PellMon icon indicating copy to clipboard operation
PellMon copied to clipboard

give up and return fail

Open japlab opened this issue 6 years ago • 37 comments

I just get my new usb2serial adapter installed but have the same fail as on the other two i try out. I don’t think it could be the adapter any more that cource the fail. Anyway, pellmon is working perfect, only this anoying fail in the log. Anything to try out.

I'm running, NBE 4.99F

pellmon11

japlab avatar Mar 07 '18 15:03 japlab

Probably not the adapter then. Maybe the burner controller hardware or the particular firmware version 4.99F or possible the cable picks up electrical interference from something. When I was running a V6 controller I had a timeout maybe once of twice in a week at most, so the controller doesn't always respond. I have never seen or heard about that much timeouts so something is different in your setup, but I have no real clue about what it might be, unfortunately.

motoz avatar Mar 07 '18 16:03 motoz

Hi Anders. Thanks for the suggestions. I now tried to use shielded cable (5meter) and connect shield to real ground in one end. No improvement. There is still at least 6 timeouts every 24h. I think the controller with firmware 4.99F is way overloaded. I noticed the 7 segments digits on front flicker when connected to serial interface. I'll try to dig into the python code and look at the NBE protocol manegement. I soon report back. BR Jan

japlab avatar Mar 08 '18 18:03 japlab

Yes it might be just overloaded, I never had stokercontrol so I don't know how often they poll 'officially'.

The code is in the 'scotteprocol' module. Maybe you could try to add a small delay before the retry about here: https://github.com/motoz/PellMon/blob/3e2511ada9e2cd5715c5c9ad67f45a41ef8d82f3/src/Scotteprotocol/protocol.py#L299 just to see if that helps.

(And also note that that code was more or less my firt python code ever while trying to learn the language so I'm not very proud of it..)

The reads are triggered by polling the internal database from several different places, this one is quite fast (2s delay between polls): https://github.com/motoz/PellMon/blob/3e2511ada9e2cd5715c5c9ad67f45a41ef8d82f3/src/Pellmonsrv/pellmonsrv.py#L106

motoz avatar Mar 09 '18 07:03 motoz

Hi, I have had the same issue for some time now. I tried replacing the serial to usb device, but the issue continues. Previously it only occurred once in a while, where I solved it by restarting my raspberry. That's not the case anymore :-( I have chip version 6.87. Being overloaded? Well maybe.

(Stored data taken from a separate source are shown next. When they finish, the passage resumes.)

Relaxed surfaces of Mg2SnGeSb4 (I-4)

Miller indices refer to the conventional cell with roughly a = 6.5 Å, c = 12.6 Å. A slab's termination, or an adsorbate's site, needn't be the most stable one. Unless it was free, the lattice is the bulk crystal's, which may come from another functional.

A (110) slab (3 Ge, 6 Mg, 12 Sb and 3 Sn atoms), relaxed in r2SCAN with the first 8 atoms held:
24
Lattice="7.7769 0 0 -2.3566 7.4112 0 0 0 25.9167" pbc="T T F"
Mg 3.888 0 11.762
Sb 4.091 2.83 11.751
Ge -1.178 3.706 11.762
Sb -1.104 6.361 11.774
Sb 0.032 2.807 13.95
Mg 0 0 14.058
Sn 2.71 3.706 14.058
Sb 2.755 6.53 14.166
Sb 3.769 2.715 6.765
Sb -1.13 6.733 7.032
Ge 3.554 0.38 7.724
Mg 6.17 3.943 7.674
Mg 2.786 3.538 9.321
Sb 2.702 6.404 9.345
Sn 5.362 7.39 9.468
Sb 0.069 2.805 9.607
Sb 3.978 2.641 16.349
Sb -0.98 6.436 16.365
Ge 1.508 7.392 16.358
Mg -1.107 3.559 16.472
Sn 7.49 0.408 18.131
Mg 2.269 3.903 18.16
Sb 2.591 6.701 18.673
Sb -0.164 2.921 19.111

A (100) slab (4 Ge, 8 Mg, 16 Sb and 4 Sn atoms), relaxed in r2SCAN:
32
Lattice="6.4925 0 0 0 12.5545 0 0 0 27.1681" pbc="T T F"
Sb 4.591 3.769 7.108
Sb 2.326 1.954 7.25
Sn 3.801 12.391 8.648
Ge 0.092 2.911 8.798
Mg 3.616 5.716 8.886
Mg 5.841 10.388 9.327
Sb 1.42 4.741 10.224
Sb 4.692 7.965 10.285
Sb 1.819 11.196 10.366
Sb 5.132 1.507 10.516
Mg 3.271 3.181 11.817
Ge 3.129 9.461 11.889
Sn 6.412 6.38 11.959
Mg 0.159 12.516 12.206
Sb 1.588 8.035 13.481
Sb 4.791 10.866 13.516
Sb 1.658 1.758 13.687
Sb 4.948 4.589 13.652
Mg 3.087 6.239 14.962
Sn 3.327 0.103 15.209
Ge 0.117 3.184 15.279
Mg 6.468 9.458 15.351
Sb 4.607 7.784 16.652
Sb 1.428 4.919 16.802
Sb 5.047 1.687 16.883
Sb 1.827 11.018 16.944
Mg 3.898 4.111 17.841
Mg 6.123 11.993 18.282
Ge 3.154 9.188 18.37
Sn 5.937 6.114 18.52
Sb 0.92 8.231 19.918
Sb 5.148 10.046 20.06

A (110) slab (6 Ge, 12 Mg, 24 Sb and 6 Sn atoms), relaxed in r2SCAN with the first 24 atoms held:
48
Lattice="7.7769 0 0 -3.0636 14.8225 0 0 0 28.0927" pbc="T T F"
Sb 5.022 6.53 11.751
Sb -0.399 13.942 11.751
Mg 0 0 11.859
Sn 5.067 3.706 11.859
Mg 2.357 7.411 11.859
Sn -0.353 11.117 11.859
Sb -0.032 2.807 11.967
Sb 2.325 10.218 11.967
Sb 1.104 6.361 14.143
Sb 3.461 13.772 14.143
Mg 3.888 0 14.155
Sb 3.686 2.83 14.166
Ge 1.178 3.706 14.155
Mg -1.532 7.411 14.155
Sb -1.734 10.241 14.166
Ge 3.535 11.117 14.155
Sb -0.045 2.825 16.342
Sb 2.312 10.236 16.342
Sn 0 0 16.45
Mg 5.067 3.706 16.45
Sn 2.357 7.411 16.45
Mg -0.353 11.117 16.45
Sb 5.035 6.512 16.558
Sb -0.385 13.923 16.558
Sb 2.526 10.36 6.85
Sb 5.245 6.781 7.22
Sb -0.395 14.252 7.271
Sn 2.62 7.801 7.742
Mg 0.083 11.446 7.74
Mg 5.686 4.154 8.12
Sn 0.426 0.872 8.285
Sb 3.913 2.576 9.517
Mg 1.216 3.458 9.541
Sb 0.972 6.343 9.502
Sb -1.58 10.087 9.54
Mg 3.498 10.987 9.479
Sb 3.404 13.863 9.468
Ge 0.893 14.722 9.538
Ge -1.48 7.43 9.576
Ge 4.23 0.41 18.201
Mg 1.724 3.946 18.248
Mg 4.048 11.345 18.273
Ge -1.142 7.828 18.617
Sb 3.471 14.118 18.873
Sb 1.349 6.711 18.986
Sb -1.217 10.38 19.022
Sb 4.173 2.828 19.083
Sb 4.706 6.191 19.35

A (101) slab (6 Ge, 12 Mg, 24 Sb and 6 Sn atoms), relaxed in r2SCAN with the first 24 atoms held:
48
Lattice="7.7769 0 0 -2.3566 11.7996 0 0 0 31.6209" pbc="T T F"
Sb -0.045 1.714 11.556
Sb 2.665 7.614 11.556
Mg 5.067 1.245 12.31
Mg 0 7.145 12.31
Sb 3.814 3.682 12.927
Sb -1.253 9.582 12.927
Mg 1.178 3.031 13.751
Mg 3.888 8.931 13.751
Sb -0.032 5.466 14.561
Sb 2.678 11.366 14.561
Sn 5.067 4.817 15.193
Sn 0 10.717 15.193
Sb 0.976 1.262 15.961
Sb 3.686 7.162 15.961
Ge 6.245 0.704 16.635
Ge 1.178 6.603 16.635
Sb 5.022 2.959 17.323
Sb -0.045 8.859 17.323
Mg 2.357 2.49 18.077
Mg 5.067 8.39 18.077
Sb 1.104 4.927 18.694
Sb 3.814 10.827 18.694
Mg 6.245 4.276 19.518
Mg 1.178 10.176 19.518
Sb 1.88 7.177 7.419
Mg -0.714 7.835 8.553
Sb 5.511 10.25 8.568
Mg 4.44 2.408 8.735
Sb 2.317 4.558 8.706
Sn -0.431 3.301 9.204
Sn 2.915 9.205 9.269
Sb 1.402 11.691 10.053
Sb 6.32 5.753 10.27
Ge -1.197 11.249 10.804
Ge 3.774 5.373 10.888
Sb 5.015 6.694 20.175
Sb 2.469 0.898 20.413
Sn 2.365 6.119 20.864
Sn 7.561 0.145 20.97
Sb 6.106 2.494 21.749
Sb 0.857 8.311 21.895
Ge 5.995 7.693 22.379
Ge 3.644 1.746 22.762
Sb 2.659 4.364 23.089
Sb 5.246 10.123 23.223
Mg -0.47 4.485 23.346
Mg 3.151 8.326 23.518
Sb 4.826 6.007 24.318

A (102) slab (5 Ge, 10 Mg, 20 Sb and 5 Sn atoms), relaxed in r2SCAN with the first 8 atoms held:
40
Lattice="6.4925 0 0 0 18.0617 0 0 0 23.541" pbc="T T F"
Sb 4.801 6.486 11.673
Mg 0 4.211 11.776
Mg 0 8.726 11.776
Sb 4.954 11.076 11.773
Ge 0 13.242 11.776
Sb 4.938 15.396 11.79
Sn 0 17.757 11.776
Sb 4.785 1.947 11.868
Sb 4.486 11.131 6.891
Sb 4.718 15.854 6.933
Sb 4.95 1.941 6.996
Sb 4.561 6.495 7.215
Mg 5.994 8.935 7.706
Mg 5.914 13.373 7.715
Sn 6.147 4.286 7.923
Ge 6.042 17.789 7.855
Mg 3.355 1.962 9.417
Sn 3.316 11.074 9.413
Mg 3.329 15.51 9.44
Sb 1.614 17.811 9.448
Ge 3.23 6.607 9.515
Sb 1.673 8.743 9.52
Sb 1.834 4.337 9.603
Sb 1.544 13.299 9.582
Sb 1.61 13.25 13.904
Sb 1.66 3.985 14.044
Sn 3.247 6.306 14.05
Ge 3.293 1.867 14.117
Sb 1.685 8.682 14.052
Mg 3.315 11.009 14.09
Sb 1.713 17.779 14.07
Mg 3.392 15.482 14.179
Ge 6.137 8.626 15.601
Sn 6.019 13.171 15.758
Mg 5.95 17.688 15.818
Mg 6.009 3.975 15.853
Sb 4.815 6.525 16.415
Sb 4.362 1.83 16.498
Sb 4.893 10.702 16.532
Sb 4.671 15.296 16.741

A (213) slab (5 Ge, 10 Mg, 20 Sb and 5 Sn atoms), relaxed in r2SCAN with the first 15 atoms held:
40
Lattice="7.7769 0 0 2.7101 14.2625 0 0 0 26.0722" pbc="T T F"
Sb 3.686 10.359 10.913
Sn 5.067 7.904 11.159
Sb 7.732 12.461 11.473
Ge 8.955 10.12 11.755
Sb 1.104 0.553 11.931
Mg 5.067 12.337 12.352
Sb 5.035 2.846 12.705
Mg 6.245 0.291 12.948
Sb 0.976 4.963 13.298
Sn 2.357 2.508 13.545
Sb 5.022 7.065 13.859
Ge 6.245 4.724 14.141
Sb 8.881 9.419 14.317
Mg 2.357 6.941 14.737
Sb 5.035 11.712 15.09
Sb 6.436 12.201 6.957
Sb 7.638 0.378 7.913
Mg 4.126 12.34 8.59
Sb 3.735 2.051 8.845
Sb 4.48 6.475 8.851
Sn 7.765 13.827 8.853
Mg 6.954 10.622 9.042
Ge 1.246 1.845 9.705
Mg 1.908 6.331 9.688
Mg 5.118 4.142 10.189
Sb 7.752 8.323 10.29
Sb 8.044 4.253 10.468
Mg 6.258 9.18 15.378
Sb 8.558 13.837 15.672
Sn 2.311 11.458 15.844
Sb 2.393 1.522 16.261
Mg 7.449 1.636 16.597
Sb 6.316 4.248 16.775
Ge 6.19 13.366 16.936
Mg 3.596 3.85 17.012
Ge 3.634 8.622 17.537
Sb 2.451 6.293 17.589
Sn 7.498 6.562 17.925
Sb 6.876 9.229 18.26
Sb 9.568 10.264 18.45

A (123) slab (5 Ge, 10 Mg, 20 Sb and 5 Sn atoms), relaxed in r2SCAN with the first 15 atoms held:
40
Lattice="7.7769 0 0 -2.7101 14.2625 0 0 0 25.8775" pbc="T T F"
Mg 2.357 1.926 10.738
Sb 3.737 4.359 10.99
Mg 3.535 13.971 11.335
Sb -0.308 2.259 11.561
Sn -0.353 11.755 11.931
Sb 0.899 14.255 12.346
Ge 3.535 9.538 12.528
Sb 4.745 11.884 12.827
Mg -0.353 7.322 13.124
Sb 1.027 9.755 13.376
Mg 3.535 5.105 13.72
Sb 4.758 7.655 13.946
Sn -0.353 2.888 14.317
Sb 0.899 5.389 14.732
Ge 3.535 0.672 14.913
Sb 6.82 3.243 7.703
Sb 1.564 1.788 7.872
Ge -1.774 13.565 8.219
Sb 3.466 13.288 8.491
Sn 4.798 1.499 8.685
Sn 2.448 6.101 9.045
Mg 2.242 10.917 9.064
Sb -0.488 11.38 9.091
Mg -1.566 8.729 9.542
Sb 3.489 8.673 9.976
Ge 6.32 4.236 10.205
Sb -0.084 6.514 10.43
Sb 4.739 3.113 15.34
Sb -2.074 11.291 15.595
Mg 0.847 11.083 15.849
Sb 1.066 1.046 15.871
Mg 4.101 13.405 16.273
Sn 4.642 8.765 16.483
Mg 1.862 3.451 16.942
Sb 1.496 13.522 17.006
Ge 0.88 6.559 17.219
Sb 1.97 8.955 17.398
Mg 4.506 5.07 17.676
Sb 6.275 7.184 18.249
Sb 2.053 5.077 19.079

A (123) slab (5 Ge, 10 Mg, 20 Sb and 5 Sn atoms), relaxed in r2SCAN with the first 15 atoms held:
40
Lattice="7.7769 0 0 -2.7101 14.2625 0 0 0 25.8775" pbc="T T F"
Mg 2.357 1.926 10.738
Sb 3.737 4.359 10.99
Mg 3.535 13.971 11.335
Sb -0.308 2.259 11.561
Sn -0.353 11.755 11.931
Sb 0.899 14.255 12.346
Ge 3.535 9.538 12.528
Sb 4.745 11.884 12.827
Mg -0.353 7.322 13.124
Sb 1.027 9.755 13.376
Mg 3.535 5.105 13.72
Sb 4.758 7.655 13.946
Sn -0.353 2.888 14.317
Sb 0.899 5.389 14.732
Ge 3.535 0.672 14.913
Sb 6.834 3.224 7.727
Sb 1.597 1.761 7.845
Ge -1.758 13.559 8.27
Sb 3.485 13.27 8.489
Sn 4.834 1.488 8.771
Sn 2.453 6.099 9.047
Mg 2.268 10.902 9.061
Sb -0.464 11.365 9.096
Mg -1.556 8.726 9.544
Sb 3.502 8.661 9.982
Ge 6.329 4.249 10.206
Sb -0.073 6.523 10.438
Sb 4.741 3.109 15.338
Sb -2.061 11.297 15.593
Sb 1.076 1.07 15.898
Mg 0.869 11.064 15.857
Mg 4.116 13.414 16.276
Sn 4.65 8.771 16.483
Mg 1.894 3.494 16.912
Sb 1.506 13.519 17.003
Ge 0.888 6.58 17.212
Sb 1.997 8.965 17.456
Mg 4.54 5.075 17.664
Sb 6.288 7.201 18.254
Sb 2.084 5.112 19.069

A (103) slab (6 Ge, 12 Mg, 24 Sb and 6 Sn atoms), relaxed in r2SCAN with the first 18 atoms held:
48
Lattice="6.4925 0 0 0 23.173 0 0 0 24.8724" pbc="T T F"
Sb 1.692 1.754 10.677
Sb 4.938 13.341 10.677
Sn 3.246 4.073 11.123
Sn 0 15.66 11.123
Sb 1.539 6.264 11.652
Sb 4.785 17.85 11.652
Mg 3.246 8.502 12.003
Mg 0 20.089 12.003
Sb 1.555 10.754 12.345
Sb 4.801 22.341 12.345
Mg 0 1.345 12.882
Mg 3.246 12.931 12.882
Sb 4.954 3.65 13.337
Sb 1.708 15.237 13.337
Ge 0 5.773 13.761
Ge 3.246 17.36 13.761
Sb 4.938 7.883 14.195
Sb 1.692 19.47 14.195
Sb 2.477 6.478 7.427
Sb 4.547 0.016 8
Sb 1.42 11.406 7.952
Sn 3.004 9.07 8.374
Sb 1.167 16.067 8.59
Sb 4.511 4.851 8.695
Sn 5.615 20.621 8.657
Mg 5.976 2.206 8.902
Mg 2.747 13.774 8.937
Mg 0.167 6.597 9.245
Mg 2.859 17.988 9.632
Sb 1.707 20.607 9.692
Sb 5.236 8.96 9.981
Ge 0.038 11.258 10.232
Ge 3.189 22.776 10.217
Sn 6.473 10.221 14.687
Sn 3.341 21.71 14.669
Sb 1.94 0.957 14.951
Mg 6.085 15.136 15.184
Sb 4.898 12.511 15.252
Mg 3.398 3.309 15.614
Mg 2.779 7.516 16.002
Ge 2.447 12.289 16.044
Mg 6.008 19.291 15.96
Sb 1.178 5.022 16.059
Sb 4.327 17.045 16.157
Ge 6.351 0.857 16.422
Sb 1.686 9.897 16.89
Sb 4.99 21.813 17.002
Sb 5.77 3.238 17.364

A (112) slab (3 Ge, 6 Mg, 12 Sb and 3 Sn atoms), relaxed in r2SCAN with the first 8 atoms held:
24
Lattice="7.7769 0 0 0 9.1818 0 0 0 22.7815" pbc="T T F"
Sb 1.104 2.284 10.866
Sb 5.035 4.699 11.017
Sb 0.976 6.898 11.04
Sb 5.022 9.074 11.035
Mg 2.357 0 11.916
Mg 6.245 2.295 11.916
Sn 2.357 4.591 11.916
Ge 6.245 6.886 11.916
Sb 3.996 0.943 6.68
Sb 0.191 8.204 6.987
Ge 1.607 1.037 7.709
Mg 5.388 3.045 7.956
Sb 0.411 3.297 8.272
Sb 4.34 5.634 8.319
Sn 5.431 8.303 8.342
Mg 1.498 6.054 8.417
Sb 2.109 0.375 14.636
Sb 5.791 2.261 14.644
Sb 6.17 7.009 14.565
Sb 2.327 4.488 14.75
Mg 3.393 7.096 14.891
Mg 7.331 4.512 14.973
Sn 7.294 0.133 15.886
Ge 3.441 2.333 15.97

A (114) slab (4 Ge, 8 Mg, 16 Sb and 4 Sn atoms), relaxed in r2SCAN with the first 16 atoms held:
32
Lattice="9.1818 0 0 4.5909 11.1225 0 0 0 23.558" pbc="T T F"
Sb 6.898 6.254 9.751
Ge 2.295 3.419 9.863
Mg 6.886 3.419 9.863
Sb 11.466 6.076 9.873
Sn 4.591 7.085 11.159
Mg 9.182 7.085 11.159
Sb 4.483 9.91 11.203
Sb 9.29 9.892 11.216
Sb 2.307 2.464 12.342
Sb 6.875 2.286 12.464
Mg 6.886 10.752 12.454
Ge 11.477 10.752 12.454
Mg 4.591 3.296 13.75
Sn 9.182 3.296 13.75
Sb 4.699 6.102 13.807
Sb 9.074 6.12 13.794
Sb 11.43 10.48 6.872
Sb 6.922 10.236 7.4
Mg 12.308 8.098 8.035
Ge 5.861 8.049 8.091
Sb 9.377 2.969 8.289
Sb 4.438 2.79 8.402
Mg 8.983 0.12 8.611
Sn 9.373 11.104 8.649
Mg 11.465 7.221 14.602
Sb 6.622 9.346 14.98
Sb 11.351 10 15.048
Ge 6.889 6.676 15.326
Sn 8.745 10.962 15.65
Mg 0.052 0.029 15.816
Sb 3.617 2.434 16.382
Sb 9.954 2.615 16.456

A (114) slab (4 Ge, 8 Mg, 16 Sb and 4 Sn atoms), relaxed in r2SCAN with the first 16 atoms held:
32
Lattice="9.1818 0 0 4.5909 11.1225 0 0 0 23.558" pbc="T T F"
Sb 6.898 6.254 9.751
Ge 2.295 3.419 9.863
Mg 6.886 3.419 9.863
Sb 11.466 6.076 9.873
Sn 4.591 7.085 11.159
Mg 9.182 7.085 11.159
Sb 4.483 9.91 11.203
Sb 9.29 9.892 11.216
Sb 2.307 2.464 12.342
Sb 6.875 2.286 12.464
Mg 6.886 10.752 12.454
Ge 11.477 10.752 12.454
Mg 4.591 3.296 13.75
Sn 9.182 3.296 13.75
Sb 4.699 6.102 13.807
Sb 9.074 6.12 13.794
Sb 11.451 10.435 6.862
Sb 6.959 10.163 7.329
Mg 12.309 8.041 7.989
Ge 5.868 8.012 8.06
Sb 4.445 2.752 8.43
Sb 9.338 2.884 8.405
Mg 9.055 0.035 8.551
Sn 9.381 11.062 8.625
Mg 11.467 7.22 14.599
Sb 6.624 9.346 14.979
Sb 11.353 9.999 15.049
Ge 6.89 6.681 15.315
Sn 8.747 10.962 15.656
Mg 0.054 0.03 15.815
Sb 3.624 2.434 16.384
Sb 9.961 2.615 16.455

A (211) slab (4 Ge, 8 Mg, 16 Sb and 4 Sn atoms), relaxed in r2SCAN with the first 12 atoms held:
32
Lattice="7.7769 0 0 -0.3535 12.0275 0 0 0 25.2729" pbc="T T F"
Mg 6.245 5.974 10.696
Sb 3.609 6.949 11.086
Mg 5.067 1.673 11.403
Sb 2.402 2.528 11.64
Ge 3.535 9.399 12.111
Sb 1.027 10.204 12.455
Sn 2.357 5.098 12.818
Sb 7.455 5.887 13.261
Mg 1.178 0.797 13.525
Sb 6.32 1.772 13.915
Mg 7.423 8.523 14.232
Sb 4.758 9.378 14.468
Sb 2.439 4.148 7.449
Sn 5.253 4.636 7.367
Sb 0.849 0.241 8.056
Sb 7.129 7.66 8.557
Mg 3.039 11.581 8.668
Mg 1.79 6.455 8.925
Ge 1.175 2.655 9.267
Sb 6.378 3.315 9.591
Sn -0.236 10.106 9.866
Sb 4.914 11.027 10.548
Ge 6.248 4.132 15.061
Sb 3.689 5.132 15.357
Sn 4.827 11.962 15.621
Mg 2.88 7.875 15.879
Sb 2.577 0.83 16.052
Mg 1.847 3.435 16.619
Ge 0.562 11.174 17.004
Sb 0.435 8.643 17.061
Sb 7.004 3.482 17.601
Sb 6.681 0.603 17.98

A (121) slab (4 Ge, 8 Mg, 16 Sb and 4 Sn atoms), relaxed in r2SCAN with the first 12 atoms held:
32
Lattice="7.7769 0 0 0.3535 12.0275 0 0 0 25.1714" pbc="T T F"
Sb 6.524 1.843 10.528
Mg 3.888 0.876 10.939
Sb 5.375 5.95 11.21
Mg 2.71 5.177 11.646
Sb 4.04 10.292 12.03
Ge 1.532 9.479 12.354
Sb 2.678 2.625 12.818
Sn 7.777 1.752 13.061
Sb 1.457 7.02 13.357
Mg 6.599 6.054 13.768
Sb 8.085 11.128 14.039
Mg 5.42 10.355 14.475
Sb 5.202 4.924 7.221
Sb 4.636 7.76 7.442
Sb 3.115 0.681 8.112
Sn 2.965 3.379 8.1
Mg 2.065 7.725 8.575
Sb 1.184 5.161 9.189
Mg 0.636 0.228 9.271
Ge 6.489 4.33 9.533
Sb 0.371 9.535 9.932
Sn 5.422 8.519 10.124
Sb 6.265 3.418 14.766
Ge 3.8 2.458 15.264
Sb 5.418 7.723 15.65
Sn 2.669 7.005 15.945
Mg 2.114 10.851 16.251
Sb 4.169 0.164 16.506
Mg 0.505 3.589 16.57
Sb 3.06 4.338 17.073
Ge 6.425 9.025 17.687
Sb 1.255 8.646 17.804

A (132) slab (6 Ge, 12 Mg, 24 Sb and 6 Sn atoms), relaxed in r2SCAN with the first 16 atoms held:
48
Lattice="7.7769 0 0 3.0636 17.4359 0 0 0 24.6396" pbc="T T F"
Sb 1.457 7.663 11.063
Sb 8.085 11.827 11.07
Sb 2.678 3.239 11.244
Sb 6.75 16.245 11.174
Sn 7.777 2.418 11.625
Mg 6.599 6.777 11.625
Mg 5.42 11.136 11.625
Ge 4.242 15.495 11.625
Sb 4.167 13.231 13.014
Sb 10.795 17.395 13.021
Sb 6.396 4.377 13.125
Sb 5.388 8.807 13.195
Ge 3.888 3.626 13.577
Sn 2.71 7.985 13.577
Mg 9.309 12.344 13.577
Mg 8.13 16.703 13.577
Sb 6.838 14.561 7.06
Sb 6.308 17.394 7.069
Sb 8.828 6.139 7.193
Sn 5.232 8.597 7.406
Sb 8.159 8.935 7.371
Mg 0.73 0.238 8.161
Mg 4.585 13.281 8.232
Ge 6.967 4.909 8.487
Sb 6.667 2.292 8.993
Sb 4.125 10.653 9.175
Sb 5.075 6.419 9.269
Sb 2.893 15.237 9.341
Mg 3.959 1.177 9.533
Mg 2.481 5.524 9.612
Ge 9.353 9.907 9.632
Sn 8.005 14.26 9.609
Sb 3.643 1.339 14.896
Sb 2.47 5.445 14.946
Sb 9.024 9.927 15.029
Sb 7.983 14.328 15.121
Mg 1.03 0.501 15.627
Ge 6.531 9.123 15.608
Sn 5.241 13.591 15.608
Mg 7.531 4.804 15.736
Mg 4.536 6.186 16.532
Ge 9.4 15.87 16.623
Sn 5.73 1.064 16.706
Mg 3.235 10.376 16.805
Sb 5.791 11.211 17.169
Sb 6.872 7.158 17.348
Sb 4.106 15.584 17.293
Sb 7.855 2.528 17.437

Can something be reconfigured in pellmon to lower the poll intervalls, or any other ideas?

Thomsus avatar Mar 11 '18 08:03 Thomsus

Thomsus, do you mean that your controller stops responding completely?

motoz avatar Mar 11 '18 18:03 motoz

Hi Motoz. Pellmon works, as it shows the graphs, updates the vector image, sends mails etc. But I get a lot of timeouts. image

Thomsus avatar Mar 11 '18 20:03 Thomsus

Can you give a little more details on this: "where I solved it by restarting my raspberry". Did restarting the raspberry eliminate the timeouts for a while? For how long? Did you restart only the raspberry and not the controller? And now the timeouts occur more frequently and restarting the raspberry does not make a difference any more?

Anything else? Like upgraded raspbian, upgraded pellmon, installed something else on the raspberry?

motoz avatar Mar 12 '18 06:03 motoz

I tried to make the story short, but understand why you ask for more :-) I had an old raspberry pi with Pellmon running for a few years, that suffered this occasional timeout issue. It was so seldom that I simply rebooted the raspberry for this to get fixed. Simply restarting the two Pellmon services didn't do it. One day the SD card suffered a crash. Yeah, should have made a backup, I know :-) So I brought a new raspberry pi 3, a new micro sd card, and made a clean install, not using any of the old stuff (DB etc). I don't remember if it had the timeout issue from the beginning, or if it started shortly after. But it's been there ever since, for a couple of months now.

I just upgraded and rebooted it. At first it detects some parameter changes that shouldn't have changed: Parameter 'feeder_capacity' changed from '70' to '870' (hasn't been changed for a looong time) Parameter 'boiler_temp_set' changed from '799' to '70' (799?? It should have exploded then :-) ) 'mode' changed from '651' to 'Running' 'alarm' state went from '18' to 'ok' (I have no alarm called 18)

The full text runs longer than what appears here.